Yttrium doped hafnia (Y-doped HfO2) thin film based devices have recently shown their potential for advanced nanoelectronics applications. Here, we report the fabrication of device-grade Hf(1−x)YxO2 (x = 0, 0.10, and 0.20) thin films on both Si(100) and platinized silicon substrates using an optimized Nd:YAG pulsed laser deposition system, wherein detailed structural and compositional characterizations were carried out to establish a structural-dielectric property correlation.

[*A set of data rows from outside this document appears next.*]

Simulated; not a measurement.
{"formula": "TaFe4Co", "space_group": "F-43m", "property": "band gap", "method": {"name": "HSE06, without phonons or spin–orbit coupling", "program": "dft", "known_error": "In our tests HSE06 closed several narrow gaps, of up to 0.3 eV, and an optical one of 0.75 eV. A zero can also be false where the real crystal has a lower symmetry."}, "notes": ["The remaining notes are on the crystal's structure and ground state.", "r²SCAN puts the magnetic metals Cr, Fe and Co too low in energy beside many of their compounds, so one that has been made can seem unstable, most of all where that element is among its competing phases.", "r²SCAN can give a metal moments that are too large, or that the real one lacks, and can choose the wrong order."], "structure": {"cell": {"a": 6.697}, "sites": [["Ta", "4a", 0, 0, 0], ["Fe", "16e", 0.6249, 0.6249, 0.6249], ["Co", "4c", 0.25, 0.25, 0.25]], "relaxed_in": "r²SCAN", "starting_structure": "a calculated one from the Alexandria database"}, "values": {"band_gap_eV": 0.0}, "ground_state": {"method": "r²SCAN", "program": "dft", "energy_above_hull_meV_per_atom": 159, "band_gap_eV": 0.0, "band_gap_with_spin_orbit_eV": 0.0, "magnetic_order": "ferrimagnetic"}, "notes_on_the_results": {"notes": ["Neither spin has a gap at the Fermi level in HSE06."]}, "run_times": {"this_property": ["HSE06 single point with band energies (6 atoms, 6×6×6 k-mesh, bands at 6 k-points, spin-polarised): 32 s on 16 vCPUs (AMD EPYC).", "HSE06 single point (6 atoms, 6×6×6 k-mesh, spin-polarised): 21 s on 16 vCPUs (AMD EPYC).", "Together these used 14 vCPU-minutes."]}}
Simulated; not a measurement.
{"formula": "K2TlCu2Cl6", "space_group": "C2/m", "property": "magnetic ground state among collinear orders", "method": {"name": "r²SCAN+U+rVV10 (U = 3 eV on Cu)", "program": "dft", "known_error": "It can choose the wrong order, or give one to a crystal that really has none, and on three antiferromagnets of divalent Cu in our tests, r²SCAN with a U made the strongest coupling 1.3 to 1.9 times the measured one. Its competing phases and elements may have used any of our builds. Put on one zero, their energies agreed within 0.13 meV per atom in nine of ten, but about one magnetic run in fifty ended in another state."}, "notes": ["The moments are spins alone, and a site's is that within a sphere whose radius is about 0.4 of its atom's shortest bond.", "A label such as Cl1 counts that element's sites, in the structure's order.", "The values with spin–orbit coupling rest on a further run, with no atom moved and the spins started along c. All the others leave it out."], "caution": "Some of these results are doubtful; see the notes after them.", "structure": {"cell": {"a": 12.401, "b": 6.992, "c": 7.818, "beta": 113.47}, "sites": [["K", "4i", 0.216, 0, 0.7036], ["Tl", "2a", 0, 0, 0], ["Cu", "4i", 0.4634, 0, 0.3056], ["Cl", "4i", 0.2748, 0, 0.1329], ["Cl", "8j", 0.082, 0.253, 0.3538]], "relaxed_in": "r²SCAN+U+rVV10 (U = 3 eV on Cu)", "starting_structure": "a calculated one from the Alexandria database"}, "values": {"magnetic_order": "ferromagnetic", "kind_of_order_is_decided_in_this_method": false, "net_moment_μB_per_formula_unit": 1.0, "magnetisation_T": 0.037, "site_moments_μB": {"Cu": 0.3, "Cl1": 0.03, "Cl2": 0.06}, "spin_polarisation_at_fermi_level_percent": -100, "whole_band_gap_of_the_insulating_spin_eV": 4.1, "with_spin_orbit": {"sizes_of_spin_moments_μB": {"Cu": 0.29}, "net_spin_moment_μB_per_formula_unit": 1.0}, "without_it_on_the_same_k_points": {"sizes_of_spin_moments_μB": {"Cu": 0.3}, "net_spin_moment_μB_per_formula_unit": 1.0}, "list_of_orders": [{"order": "parallel spins", "energy_meV_per_magnetic_atom": 0}, {"order": "spins opposed in none of the Cu–Cu pairs at 2.80 Å, none at 5.21 Å and all at 6.55 Å", "energy_meV_per_magnetic_atom": 0.5}, {"order": "spins opposed in none of the Cu–Cu pairs at 2.80 Å, all at 5.21 Å and none at 6.55 Å", "energy_meV_per_magnetic_atom": 1.5}, {"order": "spins opposed in none of the Cu–Cu pairs at 2.80 Å, all at 5.21 Å and all at 6.55 Å", "energy_meV_per_magnetic_atom": 2.3}, {"order": "spins opposed in all of the Cu–Cu pairs at 2.80 Å, all at 5.21 Å and none at 6.55 Å", "energy_meV_per_magnetic_atom": 3.8}]}, "ground_state": {"method": "r²SCAN+U+rVV10", "program": "dft", "energy_above_hull_meV_per_atom": 95}, "notes_on_the_results": {"notes": ["By their coarse meshes of k-points, the list's energies can be several meV off.", "The polarisation is averaged over about 0.1 eV, and is negative since it favours the minority spin.", "The magnetic order is undecided, since the lowest states are too close to rank with confidence. One of them has opposed spins and no net moment, and the values are for another.", "This is the lowest state found from 14 collinear starts. The list's distances and energies, per Cu, are from rougher runs with fewer k-points, on the structure relaxed from parallel spins. With the full k-points, and relaxed only where that promised a gain, the best other state lies 0.7 meV per Cu higher. The list leaves out further states, from +4.0 up.", "The electrons with a U may settle in several states, and this is the lowest that a search found in this cell.", "The ground state's Fermi level lies about 0.3 eV below a gap of about 3.4 eV, with 1 hole between them for every 11 atoms. It is a half-metal, with its gap in the majority spin.", "The crystal comes out as a metal with its U, which suits insulators: a U favours moments, and an order of charges or orbitals that would open a gap can be missed."]}}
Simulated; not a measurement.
{"formula": "ScZnAl", "space_group": "P6_3/mmc", "property": "Bader charges", "method": {"name": "r²SCAN, with Bader's analysis of the density", "program": "our DFT code", "known_error": "In our tests on over 100 crystals, our DFT code's and VASP's mean charges of an element differed by 0.01 e in the median, and by about 0.3 e at most, in perchlorates, where our DFT code's match a calculation with all the electrons."}, "notes": ["A Bader charge is not an oxidation state: in a salt it's usually smaller, and in an alloy it also counts how the atoms share the space.", "Our own script averages the atoms' charges, and gives any maximum of the density on a bond between two like atoms of a non-metal or metalloid to those atoms.", "Electrons between the atoms, as in an electride, count as an atom's unless the density has a maximum there."], "caution": "The crystal's structure or ground state is in some doubt; see the notes after the results.", "values": {"mean_charges_e": {"Sc": 1.42, "Zn": -1.66, "Al": 0.24}, "mean_basin_volumes_Å3": {"Sc": 12.1, "Zn": 24.1, "Al": 16.7}}, "structure": {"cell": {"a": 4.366, "c": 6.418}, "sites": [["Sc", "2a", 0, 0, 0], ["Zn", "2c", "1/3", "2/3", 0.25], ["Al", "2d", "1/3", "2/3", 0.75]], "relaxed_in": "r²SCAN", "starting_structure": "a calculated one from the Alexandria database"}, "ground_state": {"method": "r²SCAN", "program": "our DFT code", "energy_above_hull_meV_per_atom": 16, "magnetic_order": "ferromagnetic", "kind_of_order_is_decided_in_this_method": false}, "notes_on_the_results": {"notes": ["The remaining notes are on the crystal's structure and ground state.", "The crystal lies 16 meV per atom above another structure of this formula, one from our own calculations in space group P6_3mc.", "The magnetic order is undecided, since the lowest states are too close to rank with confidence. DFT often gives a metal weak moments that the real one lacks, so this one's may not be real."]}, "run_times": {"this_property": ["Our DFT code, r²SCAN single point with Bader charges (6 atoms, 968 k-points, spin-polarised): 54 s on 4 vCPUs (AMD EPYC)."]}}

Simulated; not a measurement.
{"formula": "Mg2Co3P", "space_group": "P6_3/mmc", "property": "Bader charges", "method": {"name": "r²SCAN, with Bader's analysis of the density", "program": "our DFT code", "known_error": "In our tests on over 100 crystals, our DFT code's and VASP's mean charges of an element differed by 0.01 e in the median, and by about 0.3 e at most, in perchlorates, where our DFT code's match a calculation with all the electrons."}, "notes": ["A Bader charge is not an oxidation state: in a salt it's usually smaller, and in an alloy it also counts how the atoms share the space.", "Our own script averages the atoms' charges, and gives any maximum of the density on a bond between two like atoms of a non-metal or metalloid to those atoms.", "Electrons between the atoms, as in an electride, count as an atom's unless the density has a maximum there.", "The remaining notes are on the crystal's structure and ground state.", "r²SCAN puts the magnetic metals Cr, Fe and Co too low in energy beside many of their compounds, so one that has been made can seem unstable, most of all where that element is among its competing phases.", "r²SCAN can give a metal moments that are too large, or that the real one lacks, and can choose the wrong order."], "values": {"mean_charges_e": {"Mg": 1.6, "Co": -0.66, "P": -1.24}, "mean_basin_volumes_Å3": {"Mg": 5.4, "Co": 16.0, "P": 18.9}}, "structure": {"cell": {"a": 4.876, "c": 7.546}, "sites": [["Mg", "4f", "1/3", "2/3", 0.0647], ["Co", "6h", 0.8292, 0.6584, 0.25], ["P", "2a", 0, 0, 0]], "relaxed_in": "r²SCAN", "starting_structure": "a calculated one from the Open Quantum Materials Database"}, "ground_state": {"method": "r²SCAN", "program": "our DFT code", "energy_above_hull_meV_per_atom": 71, "magnetic_order": "antiferromagnetic"}, "run_times": {"this_property": ["Our DFT code, r²SCAN single point with Bader charges (12 atoms, 700 k-points, spin-polarised): 31 s on 16 vCPUs (AMD EPYC)."]}}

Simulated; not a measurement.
{"formula": "C7H6ClN5Zn", "space_group": "P2_1/c", "property": "band gap", "method": {"name": "HSE06, without phonons or spin–orbit coupling, but for the values that name the coupling", "program": "dft"}, "notes": ["Coordinates of k are in the reciprocal axes of the conventional cell."], "structure": {"cell": {"a": 8.655, "b": 9.206, "c": 14.095, "beta": 124.01}, "sites": [["Zn", "4e", 0.0666, 0.2287, 0.408], ["C", "4e", 0.0272, 0.0442, 0.7337], ["C", "4e", 0.2043, 0.0752, 0.7447], ["C", "4e", 0.3145, 0.0832, 0.0918], ["C", "4e", 0.3608, 0.6307, 0.3916], ["C", "4e", 0.366, 0.5218, 0.325], ["C", "4e", 0.4673, -0.0005, 0.1663], ["C", "4e", 0.4798, 0.2111, 0.0355], ["N", "4e", 0.0406, 0.6154, 0.7148], ["N", "4e", 0.0926, 0.0599, 0.3313], ["N", "4e", 0.2057, 0.5536, 0.7503], ["N", "4e", 0.2367, 0.0513, 0.3193], ["N", "4e", 0.319, 0.1875, 0.0266], ["H", "4e", 0.1782, 0.0663, 0.6594], ["H", "4e", 0.1828, 0.0673, 0.0828], ["H", "4e", 0.2442, 0.1883, 0.7712], ["H", "4e", 0.2362, 0.6537, 0.3898], ["H", "4e", 0.4534, 0.5832, 0.7156], ["H", "4e", 0.4784, 0.204, 0.4817], ["Cl", "4e", 0.1147, 0.7085, 0.0288]], "relaxed_in": "r²SCAN+rVV10", "starting_structure": "a measured one from the Crystallography Open Database"}, "values": {"band_gap_eV": 5.21, "gap_type": "indirect", "valence_top_at": "zone-boundary point k = (0, 0.5, 0)", "conduction_bottom_at": "zone-boundary point k = (0.5, 0, 0)", "least_direct_gap_eV": 5.25, "least_direct_gap_at": "zone-boundary point k = (0.5, 0, 0)", "band_gap_with_spin_orbit_eV": 5.2}, "ground_state": {"method": "r²SCAN+rVV10", "program": "dft", "energy_above_hull_meV_per_atom": 231, "band_gap_eV": 4.24, "magnetic_order": "none"}, "notes_on_the_results": {"notes": ["The gap with spin–orbit coupling is HSE06's, less the 0.01 eV that the coupling takes from the gap in r²SCAN on this structure."], "on_the_method": {"known_error": "In our tests on ten ionic halides to which it gave 4 to 6 eV, HSE06 was 1.1 to 2.6 eV narrower than the measured band gap."}}, "run_times": {"this_property": ["HSE06 single point with band energies (80 atoms, 8 k-points, bands at 5 k-points): 1.7 min on 32 vCPUs (Intel Xeon).", "r²SCAN single point, 2 runs (80 atoms): 6 s (12 k-points) and 22 s (54 k-points) on 16 vCPUs.", "r²SCAN single point with band energies, 2 runs (80 atoms, 12 k-points): 15 s (bands at 27 k-points) and 31 s (bands at 50 k-points) on 16 vCPUs (AMD EPYC).", "r²SCAN+SOC single point with band energies (80 atoms, 12 k-points, with a search for the band edges over many further k-points): 34 s on 16 vCPUs (AMD EPYC).", "Together these used 84 vCPU-minutes.", "Of these, the runs added for a study of the band edges with spin–orbit coupling (methods run: r²SCAN, r²SCAN+SOC) used 29 vCPU-minutes.", "A calculation may also rest on runs that weren't added for it."]}}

The capacitance-frequency (C–F), capacitance-voltage (C–V), and current-voltage (I–V) measurements of these as-grown films were carried out in Pt top-bottom electrode-based metal-insulator-metal capacitor configuration. The increase in high frequency (1 MHz) dielectric constant values from ∼24 to 38, with an increase in Y doping from x = 0 to 0.20, is assigned to the phase transition from pure monoclinic to pure cubic configuration, as confirmed from grazing incidence x-ray diffraction and high resolution transmission electron microscopy measurements. However, the increment in low-frequency dielectric loss (at 100 Hz) and leakage current density values (at 1 V applied bias) from ∼0.6 to 35 and from ∼2.5 × 10−5 to 5.3 × 10−3 A/cm2, respectively, with increasing Y doping is attributed to the enhancement in yttrium-induced oxygen vacancy concentration in the hafnia matrix, as confirmed by x-ray photoelectron spectroscopy measurements. These tailorable device parameters make Y-doped hafnia a promising candidate for next-generation nanoelectronics applications.